- [Your objective]
Copy each line below that contains "HISS".

• • • • •

Relaxed structures: In2BiO5

In In2BiO5, one O atom in 20 (next to 2 Bi and 2 In) was replaced by N or Cl. All runs used one cell of 32 atoms, in which the atoms and the lattice relaxed.

In2BiO5 (C2/c), relaxed in HSE06:
{"group": "C2/c", "cell": {"a": 10.976, "b": 5.68, "c": 7.7, "beta": 110.86}, "sites": [["Bi", "4a", 0, 0, 0], ["In", "8f", 0.1331, 0.4935, 0.2195], ["O", "4e", 0, 0.199, 0.75], ["O", "8f", 0.0769, 0.3465, 0.443], ["O", "8f", 0.1882, 0.1569, 0.1586]]}

In2BiO5 (C2/c), relaxed in HISS:
{"group": "C2/c", "cell": {"a": 10.913, "b": 5.638, "c": 7.638, "beta": 110.79}, "sites": [["Bi", "4a", 0, 0, 0], ["In", "8f", 0.1336, 0.4938, 0.2203], ["O", "4e", 0, 0.1967, 0.75], ["O", "8f", 0.0772, 0.3473, 0.4432], ["O", "8f", 0.1882, 0.1572, 0.1585]]}

N substituting for O (next to 2 Bi and 2 In) in In2BiO5 (C2/c), 1 in 20, relaxed in r2SCAN:
{"group": "C2", "cell": {"a": 11.023, "b": 5.664, "c": 15.355, "beta": 110.72}, "sites": [["Bi", "4c", 0.0005, 0.9961, 0.8746], ["Bi", "4c", 0.0015, 0.0026, 0.621], ["In", "4c", 0.1332, 0.4924, 0.9858], ["In", "4c", 0.1333, 0.5049, 0.7349], ["In", "4c", 0.1336, 0.5063, 0.236], ["In", "4c", 0.135, 0.504, 0.4874], ["N", "2b", 0, 0.7994, 0.5], ["O", "2a", 0, 0.7844, 0], ["O", "4c", 0.0037, 0.2012, 0.2601], ["O", "4c", 0.0744, 0.6369, 0.8438], ["O", "4c", 0.0778, 0.669, 0.349], ["O", "4c", 0.0781, 0.3407, 0.5969], ["O", "4c", 0.0821, 0.342, 0.0993], ["O", "4c", 0.1831, 0.1613, 0.452], ["O", "4c", 0.1837, 0.8499, 0.7017], ["O", "4c", 0.1905, 0.1605, 0.9538], ["O", "4c", 0.191, 0.8403, 0.2069]]}

N substituting for O (next to 2 Bi and 2 In) in In2BiO5 (C2/c), 1 in 20, relaxed in PBEsol:
{"group": "C2", "cell": {"a": 11.016, "b": 5.667, "c": 15.367, "beta": 110.69}, "sites": [["Bi", "4c", 0.0005, 0.9969, 0.3745], ["Bi", "4c", 0.0019, 0.0018, 0.1212], ["In", "4c", 0.133, 0.4926, 0.4853], ["In", "4c", 0.133, 0.505, 0.2346], ["In", "4c", 0.1332, 0.5067, 0.7354], ["In", "4c", 0.1348, 0.5036, 0.9869], ["N", "2a", 0, 0.7954, 0], ["O", "2b", 0, 0.7854, 0.5], ["O", "4c", 0.0029, 0.2016, 0.7582], ["O", "4c", 0.0749, 0.6407, 0.3442], ["O", "4c", 0.0769, 0.6667, 0.848], ["O", "4c", 0.0784, 0.3403, 0.0971], ["O", "4c", 0.0805, 0.3427, 0.5986], ["O", "4c", 0.1832, 0.1613, 0.952], ["O", "4c", 0.1849, 0.8488, 0.2021], ["O", "4c", 0.1902, 0.1595, 0.4535], ["O", "4c", 0.1905, 0.8413, 0.7061]]}

N substituting for O (next to 2 Bi and 2 In) in In2BiO5 (C2/c), 1 in 20, relaxed in HSE06:
{"group": "C2", "cell": {"a": 11.023, "b": 5.633, "c": 15.322, "beta": 110.82}, "sites": [["Bi", "4c", 0.0002, 0.9964, 0.8745], ["Bi", "4c", 0.0012, 0.0026, 0.6205], ["In", "4c", 0.1329, 0.5044, 0.735], ["In", "4c", 0.1336, 0.4934, 0.9861], ["In", "4c", 0.1344, 0.5071, 0.2364], ["In", "4c", 0.1352, 0.5046, 0.4882], ["N", "2b", 0, 0.8026, 0.5], ["O", "2a", 0, 0.7871, 0], ["O", "4c", 0.0041, 0.1976, 0.2621], ["O", "4c", 0.0729, 0.6341, 0.8429], ["O", "4c", 0.0772, 0.3391, 0.5968], ["O", "4c", 0.078, 0.672, 0.3503], ["O", "4c", 0.0834, 0.3411, 0.1001], ["O", "4c", 0.182, 0.1595, 0.4527], ["O", "4c", 0.1821, 0.851, 0.7003], ["O", "4c", 0.1901, 0.1608, 0.9543], ["O", "4c", 0.1913, 0.8416, 0.2079]]}

N substituting for O (next to 2 Bi and 2 In) in In2BiO5 (C2/c), 1 in 20, relaxed in HISS:
{"group": "C2", "cell": {"a": 10.958, "b": 5.586, "c": 15.187, "beta": 110.72}, "sites": [["Bi", "4c", 0.0001, 0.9956, 0.6256], ["Bi", "4c", 0.0008, 0.0033, 0.1199], ["In", "4c", 0.1334, 0.504, 0.2352], ["In", "4c", 0.1343, 0.4933, 0.4866], ["In", "4c", 0.135, 0.5058, 0.7373], ["In", "4c", 0.1357, 0.5065, 0.9889], ["N", "2a", 0, 0.8072, 0], ["O", "2b", 0, 0.7864, 0.5], ["O", "4c", 0.0055, 0.1977, 0.7644], ["O", "4c", 0.0725, 0.6296, 0.3426], ["O", "4c", 0.0771, 0.3392, 0.0965], ["O", "4c", 0.0788, 0.6748, 0.8512], ["O", "4c", 0.0851, 0.3403, 0.6008], ["O", "4c", 0.1806, 0.8524, 0.1997], ["O", "4c", 0.1815, 0.1599, 0.9529], ["O", "4c", 0.1902, 0.1608, 0.4546], ["O", "4c", 0.192, 0.8399, 0.7085]]}

Cl substituting for O (next to 2 Bi and 2 In) in In2BiO5 (C2/c), 1 in 20, relaxed in r2SCAN:
{"group": "C2", "cell": {"a": 10.88, "b": 5.84, "c": 15.661, "beta": 109.05}, "sites": [["Bi", "4c", 0.1195, 0.3652, 0.1195], ["Bi", "4c", 0.1622, 0.8693, 0.6508], ["Cl", "2b", 0, 0.0716, 0.5], ["In", "4c", 0.0967, 0.8605, 0.2286], ["In", "4c", 0.0979, 0.3615, 0.7284], ["In", "4c", 0.1504, 0.8787, 0.0195], ["In", "4c", 0.1557, 0.4317, 0.5215], ["O", "2a", 0, 0.5612, 0], ["O", "4c", 0.0169, 0.0203, 0.091], ["O", "4c", 0.0185, 0.5155, 0.2037], ["O", "4c", 0.023, 0.0312, 0.7157], ["O", "4c", 0.0253, 0.5458, 0.5981], ["O", "4c", 0.2226, 0.6927, 0.1478], ["O", "4c", 0.2291, 0.2177, 0.0411], ["O", "4c", 0.2373, 0.2615, 0.6594], ["O", "4c", 0.2396, 0.1417, 0.2266], ["O", "4c", 0.2472, 0.2402, 0.4511]]}

Cl substituting for O (next to 2 Bi and 2 In) in In2BiO5 (C2/c), 1 in 20, relaxed in PBEsol:
{"group": "C2", "cell": {"a": 10.882, "b": 5.835, "c": 15.663, "beta": 109.06}, "sites": [["Bi", "4c", 0.1195, 0.3664, 0.1196], ["Bi", "4c", 0.1617, 0.8695, 0.6503], ["Cl", "2b", 0, 0.0709, 0.5], ["In", "4c", 0.0966, 0.8608, 0.2284], ["In", "4c", 0.0981, 0.3611, 0.7285], ["In", "4c", 0.1504, 0.8795, 0.0197], ["In", "4c", 0.1556, 0.4308, 0.5215], ["O", "2a", 0, 0.5651, 0], ["O", "4c", 0.0168, 0.0217, 0.0912], ["O", "4c", 0.0186, 0.5162, 0.2044], ["O", "4c", 0.0237, 0.0295, 0.7155], ["O", "4c", 0.0253, 0.5443, 0.5976], ["O", "4c", 0.2231, 0.6957, 0.1486], ["O", "4c", 0.23, 0.2179, 0.0414], ["O", "4c", 0.2372, 0.2575, 0.6592], ["O", "4c", 0.2397, 0.1423, 0.2279], ["O", "4c", 0.2459, 0.239, 0.4502]]}

Cl substituting for O (next to 2 Bi and 2 In) in In2BiO5 (C2/c), 1 in 20, relaxed in HSE06:
{"group": "C2", "cell": {"a": 10.892, "b": 5.819, "c": 15.625, "beta": 108.74}, "sites": [["Bi", "4c", 0.1191, 0.3653, 0.1192], ["Bi", "4c", 0.1606, 0.868, 0.6507], ["Cl", "2b", 0, 0.0726, 0.5], ["In", "4c", 0.0966, 0.3611, 0.7282], ["In", "4c", 0.0978, 0.8608, 0.2281], ["In", "4c", 0.1501, 0.8804, 0.0185], ["In", "4c", 0.1565, 0.4304, 0.5224], ["O", "2a", 0, 0.5526, 0], ["O", "4c", 0.018, 0.0225, 0.0908], ["O", "4c", 0.0184, 0.515, 0.2028], ["O", "4c", 0.0238, 0.0298, 0.7172], ["O", "4c", 0.0265, 0.5448, 0.5986], ["O", "4c", 0.22, 0.6905, 0.1457], ["O", "4c", 0.2286, 0.2193, 0.0415], ["O", "4c", 0.2369, 0.2619, 0.6611], ["O", "4c", 0.2379, 0.1472, 0.2259], ["O", "4c", 0.2486, 0.2404, 0.4521]]}

Cl substituting for O (next to 2 Bi and 2 In) in In2BiO5 (C2/c), 1 in 20, relaxed in HISS:
{"group": "C2", "cell": {"a": 10.813, "b": 5.783, "c": 15.52, "beta": 109.0}, "sites": [["Bi", "4c", 0.1197, 0.614, 0.6193], ["Bi", "4c", 0.1608, 0.1184, 0.1508], ["Cl", "2a", 0, 0.3233, 0], ["In", "4c", 0.0967, 0.6121, 0.2286], ["In", "4c", 0.0975, 0.1103, 0.7284], ["In", "4c", 0.1506, 0.1294, 0.5185], ["In", "4c", 0.1566, 0.6816, 0.0221], ["O", "2b", 0, 0.7978, 0.5], ["O", "4c", 0.018, 0.271, 0.5908], ["O", "4c", 0.0198, 0.7635, 0.703], ["O", "4c", 0.0229, 0.2815, 0.2169], ["O", "4c", 0.026, 0.7971, 0.0988], ["O", "4c", 0.2205, 0.9384, 0.6456], ["O", "4c", 0.2284, 0.4687, 0.5414], ["O", "4c", 0.2366, 0.5165, 0.1606], ["O", "4c", 0.2389, 0.3954, 0.7247], ["O", "4c", 0.2491, 0.4915, 0.9525]]}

• • • • •

- [Answer to this task]
In2BiO5 (C2/c), relaxed in HISS:
N substituting for O (next to 2 Bi and 2 In) in In2BiO5 (C2/c), 1 in 20, relaxed in HISS:
Cl substituting for O (next to 2 Bi and 2 In) in In2BiO5 (C2/c), 1 in 20, relaxed in HISS:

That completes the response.